Friday, July 14, 2017

After a Busy Offseason, What Can We Really Expect from the Celtics?

Celtics GM Danny Ainge has been hoarding assets and promising fireworks for years now. Did he deliver this offseason?
By Adam Lowenstein (@StatsAdam)

One year ago, I wrote about how the Celtics, who had just signed Al Horford, were in talks to bring in either Russell Westbrook or Blake Griffin.

We now know that those acquisitions were long shots, but the Celtics’ transaction buzz remains ongoing.

After signing Gordon Hayward and trading Avery Bradley, the Celtics are rumored to be in the market for three-time All-Star, and 2012-13 Defensive Player of the Year Marc Gasol.

After a seemingly successful draft and early offseason, the Celtics are Las Vegas’ third-most likely team to win a title, at 15-to-2 odds for the NBA championship.

However, just like 2016, the Cleveland Cavaliers lurk at 5-to-1 odds for the title, and LeBron’s squad has overwhelming odds at winning the conference. Can Boston get over that hump in the East?

Celtics fans still have a bitter taste in their mouths from the 2017 Eastern Conference Finals, as they witnessed their C’s, who had home court advantage, get drubbed by LeBron and company. Just like during the regular season, the green’s offense, which owned the Eastern Conference’s best assist rate, played better than its defense. Still, neither the Celtics’ offense nor their defense was good enough to get past the Cavs.

The 2016-17 season stopped an 11-year run in which the Celtics’ ranking in defense was better their offensive one. On the bright side, Brad Stevens’ offense has improved each of the last three seasons and his defense had improved each year until 2016-17.

The former Butler coach’s declining defense could be due in part to the Celtics’ 33 attempts from downtown per game. With the Celtics shooting just 36 percent (ranked 14th in the league) from 3-point land and ranking in the league's bottom-five in rebounding, they clearly allowed too many fast break points.

In addition, the Celtics are losing their four best rebounders, according to rebound rate: Tyler Zeller (released), Kelly Olynyk (to Miami Heat), Amir Johnson (to Philadelphia 76ers) and Jonas Jerebko (to Utah Jazz), in addition to their best rebounding guard in Avery Bradley.

Bradley, who had a career year in terms of scoring and rebounding, was also the Celtics' leader in double-doubles and their second-best scorer. The silver lining might be that Marcus Smart’s win shares and defensive win shares last season were better than Bradley’s, but there's no doubt that he's a loss in a number of areas.

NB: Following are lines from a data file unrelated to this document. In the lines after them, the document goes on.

Calculated properties

| crystal | symmetry | system | method | remark | result |
|---|---|---|---|---|---|
| rutile TiO2 with 1 Al for Ti and 1 interstitial H in 8 formula units | - | lowest arrangement found, (110) film clamped to the lattice of RuO2, space group P1 | r2SCAN+rVV10 | not checked against measurements | strain-induced energy change ΔE from the zero-stress state 96.3 meV per formula unit; mean in-plane stress (positive for tension) 5.4 GPa; strain applied to the film plane via the basal-plane lattice parameter (tension positive) -2.46 %; in-plane strain ε_c imposed through lattice constant c (tensile > 0) 5.56 % |
| amorphous SiO2 with 4.1 OH/nm² | - | reaction MoF6 → MoF5* + F* at a full inhibitor layer of butylphosphonic acid (bound by BuPO3H2 + OH* → PC4H10O3* + H2O; 3.4 per nm²), cell footprint 1.45 nm², gas pressure set to 10 Pa | transition-state theory on optB88-vdW//r2SCAN+rVV10 | not checked against measurements; an unconfirmed saddle; one patch of a glass that a learned potential made; the slab has a lower form; with estimated vibrations | log10 k_fwd (k_fwd in s⁻¹, adsorbed reactant) at 400 °C -0.4 |
| single WS2 sheet placed on a single polar sheet of CuInP2Se6 | - | 2x2 on 1x1, misfit strain in the polar layer, difference between its polarization states, P toward WS2 minus P away | rev-vdW-DF2 | not checked against measurements | ΔE -1.54 meV Å⁻²; Δ[φ(vacuum above) − φ(vacuum below)] 0.648 V; shift of the WS2 valence band maximum relative to that of the polar layer -0.295 eV; change in conduction band offset (WS2 CBM minus polar-layer CBM) -0.334 eV; mean electrostatic potential shift Δφ at the atoms of WS2 minus that at the atoms of the polar layer 0.314 V |
| Cl at the Σ11 (113)[1-10] symmetric tilt grain boundary in bcc Mo | - | most stable site, one solute atom per 0.99 nm² | r2SCAN meta-GGA | - | nearest Mo neighbour distance from the Cl solute 2.33 Å; Q_Bader(Cl solute) -0.90 e; atomic volume of the Cl solute (Voronoi) 14.9 Å^3 |
| surface reaction Al(CH3)3* + RuF5* ⟶ Al(CH3)3F* + RuF4* on the Al-terminated RuAl(100) slab | - | - | harmonic transition-state theory on RPBE//rev-vdW-DF2 | a lower minimum lies just before the saddle; DFT didn't follow the whole path | log₁₀(k_1/s⁻¹), forward step, per site with θ = 1 for each adsorbed reactant, T = 200 °C 11.5; log₁₀(k_1/s⁻¹), forward step, per site with θ = 1 for each adsorbed reactant, T = 300 °C 12.0; log₁₀(k_1/s⁻¹), forward step, per site with θ = 1 for each adsorbed reactant, T = 400 °C 12.3 |
| aminated monoclinic HfO2(001) slab with 3.8 NH2 and 3.8 OH per nm², both in bridge sites | - | O atom (in C5H7O2; bonded to C, and to 2 Hf of the surface) of reacted acetylacetone (enol) (split into C5H7O2 (on Hf) and H (on N)), surface concentration Γ = 0.95 nm⁻² | PBEsol ΔSCF on r2SCAN+rVV10 geometries | not checked against measurements; the surface is metastable, as it has a lower form; other products may be lower | shift in oxygen 1s binding energy from that of oxygen bonded to carbon in acetylacetone vapor -0.68 eV |
| NiAl(110) slab with Al/Ni termination and a NH2 adsorbate layer | - | 0.94 nm² of surface per periodic cell | RPBE//rev-vdW-DF2 | not checked against measurements | adsorbate formation energy averaged over the layer, 1.1 nm⁻², with chemical potentials set by NH3(g) and H2(g) 0.02 eV; adsorbate formation energy averaged over the layer, 4.3 nm⁻², with chemical potentials set by NH3(g) and H2(g) 0.10 eV; adsorbate formation energy averaged over the layer, 6.4 nm⁻², with chemical potentials set by NH3(g) and H2(g) 0.14 eV; adsorbate formation energy averaged over the layer, 8.5 nm⁻², with chemical potentials set by NH3(g) and H2(g) 0.15 eV |
| CH2CHC_ads on cobalt (0001) | - | - | rev-vdW-DF2 | - | adsorbate net charge from Bader charge analysis -0.73 e; Δφ on adsorption at 0.85 nm² per adsorbate -0.54 eV; wavenumber of the stiffest harmonic adsorbate mode 3039 cm⁻¹ |
| clean copper (110) surface | - | inhibitor layer of aniline (bound by aniline → C6H6N* + ½ H2), cell footprint 1.08 nm² | r2SCAN+rVV10 | this method missed its lab check on layers' densities and losses | saturation coverage, until sites run out or further molecules gain over 0.9 eV less than the first 3.7 molecules per nm² |
| bare Ru(0001) | - | reaction HfCp2Cl2 → Hf(C5H5)Cl2* + C5H5* (HfCp2Cl2 = dichlorobis(cyclopentadienyl)hafnium), 1.01 nm² cell | r2SCAN+rVV10 | not checked against measurements | final-state energy with products adsorbed, relative to reactants at infinite separation -4.05 eV |
| low-density amorphous InGaZnO4 (5.24 g/cm³) | - | In atom (bonded to 4 O and 1 H; to 5 O without the defect; 2.09 Å from the defect) at an O vacancy holding one H (charge -1; as H on metal; the missing O was bonded to 1 In and 2 Zn; nearest metals In at 1.7 Å, Zn at 1.8 Å, Zn at 1.9 Å, Zn at 2.5 Å and Zn at 3.2 Å) | HSE06 on r2SCAN geometries | such values missed their lab check, which had only other elements; a learned potential made the glass; metals trap two of the electrons, and in HSE06 such forms are almost never as stable as charge +1 | ¹¹⁵In C_Q -242 MHz |
| isolated neutral Na–Hf atom pair | - | putative electronic ground state | scalar-relativistic r2SCAN | - | energy separation of the two lowest-lying electronic configurations found at an internuclear distance of 0.7 Å 0.84 eV; energy separation of the two lowest-lying electronic configurations found at an internuclear distance of 0.8 Å 0.89 eV; energy separation of the two lowest-lying electronic configurations found at an internuclear distance of 0.9 Å 0.77 eV; energy separation of the two lowest-lying electronic configurations found at an internuclear distance of 1 Å 0.46 eV; energy separation of the two lowest-lying electronic configurations found at an internuclear distance of 1.1 Å 0.13 eV; energy separation of the two lowest-lying electronic configurations found at an internuclear distance of 1.2 Å 0.18 eV |
| Al-Mo compound Al8Mo3 | C2/m | Al vacancy, Al sublattice 4i, first neighbor Mo, first-neighbor distance 2.55 Å, cell choice β = 101° | r2SCAN + defect scattering theory | not checked against measurements; only the initial slope, as a whole at.% may add far less; may not be converged with the cell's size | orientationally averaged specific residual resistivity (dilute limit) 3610 μΩ cm per at.%; a-axis residual resistivity per atomic percent in the dilute limit 3100 μΩ cm per at.%; b-axis residual resistivity per atomic percent in the dilute limit 5340 μΩ cm per at.%; dilute-limit defect resistivity per at.% for current along c 2700 μΩ cm per at.% |
| a-Si3N4 with an areal density of 4.3 per nm² for NH2 and 4.3 per nm² for NH | - | MoCl5 adsorbed on a full inhibitor layer of HCOOH (bound by HCOOH + NH2* → CHO2* + NH3; 4.3 per nm²), cell footprint 1.16 nm² | optB88-vdW//r2SCAN+rVV10 | not checked against measurements; one patch of a glass that a learned potential made; the slab has a lower form | adsorption energy for molecular (undissociated) adsorption, negative if favorable -1.14 eV |
| OH⁻-mediated Si–N bond breaking in the Si(OH)2F-NHSiH3 cluster model of silicon nitride in water | - | microsolvated by 3 extra waters, 1 mol/L etchant, associative route | DLPNO-CCSD(T)/CBS//B3LYP-D4 plus ωB97M-V/SMD solvation | this method missed its lab check | ΔG_TS4 relative to the sum of the isolated reactants (Si-N scission, T = 25 °C) 3.8 kJ mol⁻¹; Gibbs free energy change from the separated reactants to the product complex at 25 °C -48.4 kJ mol⁻¹ |
| the gas-phase dissociative ionization e⁻ + Ga(NMe3) → Ga + NMe3⁺ + 2 e⁻ | - | - | PBE0-D3(BJ)//ωB97X-D3(BJ) | not checked against measurements | thermodynamic threshold energy at 0 K 8.11 eV |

Although the Celtics will be losing a bunch of their best 2016-17 rebounders, the big change of green big men may be just what is needed. Aron Baynes’ rebounding rate just missed the top 50 in the NBA last season, while no Celtic ranked among the best 75 rebounders in the league.

Marcus Morris, the other former Piston that the Celtics have added to their roster, is just seven minutes younger than his twin brother Markieff, who is also known as the Celtics’ 2016-17 second-round nemesis. Marcus, the best defender against LeBron James last season, has missed just six games over the last four seasons, but could be at risk of a suspension or worse after the Morrises’ upcoming trial.

If Morris misses time, the Celtics will still be able to meander through the regular season, just like they did last year. With the likes of Jayson Tatum, Jaylen Brown, Ante Zizic and Semi Ojeleye leading the Celtics through a successful summer league schedule, Boston once again appears to have depth heading into the upcoming season.

Isaiah Thomas’ ability to score in clutch situations, Hayward’s low-usage, high scoring rate, and Horford’s steady shot are all reasons for optimism. Throw in Jae Crowder’s ability to shoot very well from deep in victories (his 41.6% 3-point shot in wins, which hopefully gets more consistent, would rank 12th in the NBA if he shot that percentage overall), and the C’s clearly have enough offensive firepower.

It's hard to envision a scenario where the Celtics don't find themselves back in the Eastern Conference Finals again, and possibly the NBA Finals with another piece or two, but can they (or anyone) compete with the Golden State Warriors?

The leprechaun may have to be on the green’s side for banner 18 to come in 2018.